Eventually, the Twins went back to their lockers and the Yankees did, too. That meant Rivera was left on the mound. He tried to sneak off the field with them, but longtime teammate Jorge Posada pushed him, laughing, onto the mound, where fans cheered him once again.
And who would've thought it, at least back in 1995 when Rivera started out. He began his career as a starter, lasting only 3 1/3 innings and losing 10-0 to the Angels in his debut, before becoming a star in the bullpen.
Rivera's 602 saves have come in 674 chances. Hoffman got his 601 in 677 tries.
Paid attendance was 40,045, less than the capacity crowd and attendant hullabaloo surrounding Jeter's historic hit. STATS LLC said Monday's makeup game drew the fewest fans since the new Yankee Stadium opened.
"Thank God it's over, too. Because I was getting a little uncomfortable," Rivera said.
New York now has another goal before heading to Tampa Bay to close the season: winning the division. The Yankees lead Boston by 5½ games with 10 to play.
The Twins lost their ninth straight, tying a run in May as their worst of the season. The Yankees have been struggling, too -- this was only their fifth victory in 12 games.
Rivera has finished their past three victories, though. He earned his 600th save in Seattle on Sept. 13.
Now that the milestone is behind him, Rivera can focus on getting ready for his 16th October in 17 seasons -- that's when he really made his reputation. Those 602 saves don't count any of the 42 wins -- in 47 chances -- he locked down in the playoffs.
A.J. Burnett didn't make it past the fifth inning, but Cory Wade (6-1), Boone Logan, Rafael Soriano and David Robertson kept the Twins at bay until Rivera came on in the ninth, and Curtis Granderson hit his 41st home run of the year.
Granderson's home run off Scott Diamond (1-5) came in the first after Jeter reached on an infield single and Robinson Cano hit an RBI triple in the third followed by Swisher's single to make it 5-0. Rodriguez hit a two-out RBI single in the sixth -- right around the time Rivera was realizing he could be called on in the ninth.
As he has been since he got his first save on May 17, 1996, Mo was ready in the ninth.

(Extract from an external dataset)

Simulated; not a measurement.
{"formula": "CaMg2Bi2", "space_group": "P-3m1", "property": "point defect", "of": {"defect": "Al on Mg's site"}, "method": {"name": "r²SCAN+rVV10 supercell at one k-point, searched from several starting structures in PBEsol, corrected for its size, and set against HSE06's band edges", "program": "VASP 6.6.1, with our DFT code for the band edges and the permittivity, and pydefect 0.10.1 for the correction", "known_error": "Twenty donors' levels were 0.15 eV from measured ones on average, but the seven deeper than 0.1 eV were 0.4 off and the worst 1.4; formation energies were 0.5 eV off for Schottky and Frenkel pairs, nearly all in halides, and a like calculation of neutral oxygen vacancies was 0.8 eV off."}, "notes": ["Charges from +1 to −1 were calculated, in a supercell of 50 atoms whose images lie 11.2 Å apart. There, at one mean-value k-point, away from Γ, VASP relaxed ten defect structures with PBEsol, and then, with r²SCAN+rVV10, the best at each charge that the defect held. A relaxation stops, often at its first step in the second functional, once it is predicted to gain under 4 meV more in the first or 8 meV in the second, and that gain is counted. One that runs out of steps may have up to 50 meV left. The size correction (after Kumagai and Oba) uses a static permittivity of 16.1 to 18.0 by axis.", "The remaining notes are on the crystal's structure and ground state.", "The ground state's two gaps alone don't show whether spin–orbit coupling has inverted the bands.", "Without spin–orbit coupling, the gap in r²SCAN+rVV10 of a compound of Pb, Bi or Po can be far wider than the real one, as it is in PbTe and Bi₂Te₃.", "With spin–orbit coupling a gap in r²SCAN+rVV10 is usually too narrow, unless the bands are inverted, so it needn't be nearer the real one than the gap without."], "caution": "Some of these results are doubtful; see the notes after them.", "structure": {"cell": {"a": 4.735, "c": 7.652}, "sites": [["Ca", "1a", 0, 0, 0], ["Mg", "2d", "1/3", "2/3", 0.3715], ["Bi", "2d", "1/3", "2/3", 0.7591]], "relaxed_in": "r²SCAN+rVV10", "starting_structure": "a measured one from the Crystallography Open Database"}, "values": {"host_band_gap_eV": 1.12, "stable_charges": [1, 0, -1], "transition_levels": [{"charges": "+1/0", "above_valence_band_eV": 0.91, "below_conduction_band_eV": 0.2}, {"charges": "0/-1", "above_valence_band_eV": 0.94, "below_conduction_band_eV": 0.18}], "formation_energy_with_fermi_level_at_valence_band_top_eV": {"+1": 0.06, "0": 0.97, "-1": 1.91}, "formation_energy_with_fermi_level_in_mid_gap_eV": 0.62, "growth_for_these_energies": {"favours_the_defect": "most", "chemical_potentials_from_elements_at_0_K_eV": {"Al": 0.0, "Mg": -0.76}, "in_equilibrium_with": ["elemental Al", "elemental Bi", "solid Ca₅Al₂Bi₆ from the Materials Project"]}, "unpaired_electrons": {"+1": 0, "0": 1, "-1": 0}}, "ground_state": {"method": "r²SCAN+rVV10", "program": "our DFT code", "energy_above_hull_meV_per_atom": 0, "magnetic_order": "none"}, "notes_on_the_results": {"notes": ["Aligned by the mean electrostatic potential, HSE06's valence-band top lies 0.13 eV below r²SCAN+rVV10's, and its conduction-band bottom 0.01 eV below r²SCAN+rVV10's, whose gap is 1.00 eV with the supercell's settings. These values leave out spin–orbit coupling, which narrows the ground state's gap by 0.58 eV. Unless it is said below, a deep level stays put while those edges move, so its depth changes by that edge's shift.", "At a charge of 0 the electron has a wide orbital made of the band's own states, so that electron's energy is counted from the conduction-band bottom, and moves with it from r²SCAN to HSE06.", "At a charge of +1, it has 4 Bi at 2.81 to 2.84 Å and 3 Mg at 3.36 to 3.39 Å, where Mg had 4 Bi at 2.91 to 2.97 Å and 3 Mg at 3.37 Å. At a charge of 0, with one unpaired electron, it has 4 Bi at 2.85 to 2.90 Å and 3 Mg at 3.38 to 3.44 Å, where Mg had 4 Bi at 2.91 to 2.97 Å and 3 Mg at 3.37 Å. At a charge of −1, it has 5 Mg at 2.92 to 3.35 Å, 3 Bi at 3.03 to 3.10 Å and 1 Ca at 3.60 Å, where Mg had 4 Bi at 2.91 to 2.97 Å and 3 Mg at 3.37 Å (of which 1 Mg is now 4.92 Å away and 1 Bi is now 5.22 Å away), and lies 2.3 Å off the site.", "The following capture's numbers are only for information, and aren't settled, since a carrier has a wide orbital, which so small a cell confines. At a charge of 0 the defect can capture a hole from the valence-band top, which frees 0.91 eV. The atoms then move, by 2.1 amu^½ Å in mass-weighted distance, and give 0.10 eV to phonons, so the emission peaks at 0.82 eV. Of that relaxation, 0.05 eV is the correction for the cell's size, mostly for the ions' polarisation beyond it. The motion and its forces are only those within the cell. They relax too little within the cell for the phonons' energy to be told from noise, but by a classical estimate the band is 0.17 eV wide at half its height at 300 K. As it came, that energy is 20 meV, for a Huang–Rhys factor of 4.8, which is only for information. The two states' parabolas cross 1.7 eV up, which is the classical barrier to capture without light. Any error in HSE06's gap passes into these energies.", "The charge 0 is stable by only 0.01 eV, which is within this method's error, so it may not be stable at all. At a charge of −1 it has moved so far that it is really an interstitial beside a vacancy. Only the nearest neighbours are listed, so longer bonds may be left out."]}, "run_times": {"this_property": ["Our DFT code, r²SCAN single point, 2 runs (5 atoms): 6 s (75 k-points) and 9 s (288 k-points) on 4 vCPUs (Intel Xeon).", "Our DFT code, r²SCAN single point with band energies, 3 runs (5 atoms): from 6 s (75 k-points, bands at 25 k-points) to 10 s (75 k-points, bands at 68 k-points) on 4 vCPUs, summing to 22 s.", "Our DFT code, HSE06 single point (5 atoms, 144 k-points): 21 s on 16 vCPUs (AMD EPYC).", "Our DFT code, r²SCAN DFPT Γ-point phonons, permittivity and Born charges with their ground state (5 atoms, 196 k-points, further k-points of its own for the field's response): 39 s on 16 vCPUs (AMD EPYC).", "pydefect, finite-size charge corrections, 11 runs: 2 to 4 s each on 4 vCPUs, summing to 30 s.", "Its runs, timed or not, include those on the perfect crystal, and any on an element, but not those behind its hull of competing phases."]}}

The only thing he wasn't quite set for was the spotlight.
"Don't get me wrong, it feels good," Rivera said. "The reception was wonderful. I could not ask for anything more than that."
- Of Rivera's 602 saves, this was the 208th of a single 1-2-3 inning, according to STATS LLC.
- This was Rivera's 177th save to end with a strikeout, STATS said
- Only five pitchers who were primarily relievers are in the Hall of Fame: Hoyt Wilhelm (1985), Rollie Fingers (1992), Dennis Eckersley (2004), Bruce Sutter (2006) and Goose Gossage (2008).
- Ben Revere set a Twins record for rookies by stealing his 32nd base in the third inning. Luis Rivas swiped 31 in 2001.
- Minnesota will return home for three games against the Mariners, where they would start Liam Hendricks (0-2) against Seattle's Jason Vargas (8-13).
- New York began an eight-game homestand. They were set to play four against Tampa Bay starting Tuesday, with Ivan Nova (10-9) against Wade Davis (10-9).